It was very interesting to learn about his writing process:
January – Kinney always starts a new book in January and needs to come up with 350 ideas for his writing. He showed a picture of wood blocks that he uses to keep track of the number of ideas he has come up with and to motivate him to keep going. He shared that when he thinks of an idea he needs to “write it down right away or it will be gone” and that he has moved away from his physical sketch books to using technology including his iPad or phone so that his ideas go to the cloud.
After six months of coming up with ideas, he starts working on the cover. He drafts the picture and gets paint chips to decide on the exact colour (incidentally, the exact colour of his books matches the exact colour of his tour bus). After deciding on the exact shade, he comes up with his title. I found it quite interesting that he had decided on the cover and title before he had even written the text.
July – He starts working on the manuscript using the ideas that he has come up with in the first half of the year. While his children are outside enjoying the summer vacation, he said that he is stuck inside with his dog Thunder writing until he has exactly 217 pages. When asked why his books are all exactly this length, he said that the first one was by accident and he decided to follow this pattern for all books as it is “fun to make them the same size and they look good on the shelf.”
August – This is the month of drawing. He completes 320 drawings using a computer tablet and program called Flash. Each drawing takes an hour and he showed the audience examples of how he does his drawings.
September – He has finished all the drawings and “forgets the book for a while“. He shared that he always feels a bit surprised when he gets the book in the mail and the first thing he does is puts it on his book shelf with the other books to see how they all look together and then heads out on his tour bus with built in bunk beds on a book tour. He showed a picture of this year’s bus. not only was it a vibrant orange but it had cartoons including the discarded cover picture that was not used.

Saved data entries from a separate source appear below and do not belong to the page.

r2SCAN predicts that CuSn$_{4}$Y$_{2}$ [Amm2] has an interband imaginary permittivity ε″ at 0.5 eV of 67, an interband imaginary permittivity ε″ at 0.75 eV of 39, an interband imaginary permittivity ε″ at 1 eV of 37, an interband imaginary permittivity ε″ at 1.25 eV of 30, an interband imaginary permittivity ε″ at 1.5 eV of 27 and an interband imaginary permittivity ε″ at 2 eV of 23.
r2SCAN gives SrInAl [Ima2] an interband imaginary permittivity ε″ at 3 eV of 17 and an interband imaginary permittivity ε″ at 5 eV of 3.5.
r2SCAN predicts that YSe2 [P4/nmm] has an interband imaginary permittivity ε″ at 0.5 eV of 2.0, an interband imaginary permittivity ε″ at 0.75 eV of 0.66, an interband imaginary permittivity ε″ at 1 eV of 0.43, an interband imaginary permittivity ε″ at 1.25 eV of 0.59, an interband imaginary permittivity ε″ at 1.5 eV of 0.80 and an interband imaginary permittivity ε″ at 2 eV of 1.5.
r2SCAN gives NiRhSn$_{2}$ [P$\bar{3}$m1] an interband imaginary permittivity ε″ at 0.5 eV of 21, an interband imaginary permittivity ε″ at 0.75 eV of 23, an interband imaginary permittivity ε″ at 1 eV of 27, an interband imaginary permittivity ε″ at 1.25 eV of 22, an interband imaginary permittivity ε″ at 1.5 eV of 18 and an interband imaginary permittivity ε″ at 2 eV of 9.6.
r2SCAN predicts that Pd4Cu3Sn [P4/mmm] has an interband imaginary permittivity ε″ at 3 eV of 8.8 and an interband imaginary permittivity ε″ at 5 eV of 5.6.
r2SCAN gives Hf10Ga3Sb3 [P-62m] an interband imaginary permittivity ε″ at 3 eV of 12 and an interband imaginary permittivity ε″ at 5 eV of 9.9.
r2SCAN gives LaAgZn2Al [Imm2] an interband imaginary permittivity ε″ at 3 eV of 7.2 and an interband imaginary permittivity ε″ at 5 eV of 7.4.
r2SCAN gives Ca4AlP [P2/c] an interband imaginary permittivity ε″ at 0.5 eV of 6.4, an interband imaginary permittivity ε″ at 0.75 eV of 10, an interband imaginary permittivity ε″ at 1 eV of 18, an interband imaginary permittivity ε″ at 1.25 eV of 20, an interband imaginary permittivity ε″ at 1.5 eV of 16 and an interband imaginary permittivity ε″ at 2 eV of 7.7.
r2SCAN predicts that Hf3Cu2 [I4/mmm] has an interband imaginary permittivity ε″ at 0.5 eV of 80, an interband imaginary permittivity ε″ at 0.75 eV of 68, an interband imaginary permittivity ε″ at 1 eV of 31, an interband imaginary permittivity ε″ at 1.25 eV of 14, an interband imaginary permittivity ε″ at 1.5 eV of 13 and an interband imaginary permittivity ε″ at 2 eV of 26.
r2SCAN gives C$_{4}$Hf$_{4}$Zr [I4/m] an interband imaginary permittivity ε″ at 3 eV of 10 and an interband imaginary permittivity ε″ at 5 eV of 7.6.
r2SCAN predicts that Y2Ni2In [Cmmm] has an interband imaginary permittivity ε″ at 0.5 eV of 61, an interband imaginary permittivity ε″ at 0.75 eV of 46, an interband imaginary permittivity ε″ at 1 eV of 26, an interband imaginary permittivity ε″ at 1.25 eV of 22, an interband imaginary permittivity ε″ at 1.5 eV of 22 and an interband imaginary permittivity ε″ at 2 eV of 15.
r2SCAN predicts that La$_{3}$NiPd$_{2}$ [P2$_{1}$/m] has an interband imaginary permittivity ε″ at 3 eV of 12 and an interband imaginary permittivity ε″ at 5 eV of 6.6.
r2SCAN gives CLa$_{6}$S$_{5}$ [C2/m] an interband imaginary permittivity ε″ at 0.5 eV of 33, an interband imaginary permittivity ε″ at 0.75 eV of 7.9, an interband imaginary permittivity ε″ at 1 eV of 2.8, an interband imaginary permittivity ε″ at 1.25 eV of 1.5, an interband imaginary permittivity ε″ at 1.5 eV of 1.1 and an interband imaginary permittivity ε″ at 2 eV of 2.8.
r2SCAN predicts that Ti3Rh3Ge2Si [P-62m] has an interband imaginary permittivity ε″ at 3 eV of 19 and an interband imaginary permittivity ε″ at 5 eV of 9.5.
r2SCAN gives Ag$_{2}$Ba$_{3}$Sn$_{4}$ [C2/m] an interband imaginary permittivity ε″ at 0.5 eV of 16, an interband imaginary permittivity ε″ at 0.75 eV of 19, an interband imaginary permittivity ε″ at 1 eV of 13, an interband imaginary permittivity ε″ at 1.25 eV of 13, an interband imaginary permittivity ε″ at 1.5 eV of 15 and an interband imaginary permittivity ε″ at 2 eV of 13.
r2SCAN predicts that Sr3Au2Zn9 [Immm] has an interband imaginary permittivity ε″ at 3 eV of 8.5 and an interband imaginary permittivity ε″ at 5 eV of 4.1.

Kinney was very inspiring and his presentation was geared to both the eager children and to their parents who brought them to the book fair. He encouraged the kids to be persistent, referencing Canadian Author Malcolm Gladwell’s book, the Outliers which talked about working for 10000 hours to become successful. He told the kids:
“If you have a dream, really nurture it and let it grow.”
After the presentation, the kids lined up for book signing. Despite the large line ups and expectation of signing books for 100 children in an hour, he spoke to my kids individually. Brendan asked if he would draw a picture in his book and Kinney not only signed his book but also drew a quick sketch of the character, Greg, while telling him that it takes a long time to make the movies. We are certainly looking forward to reading this book!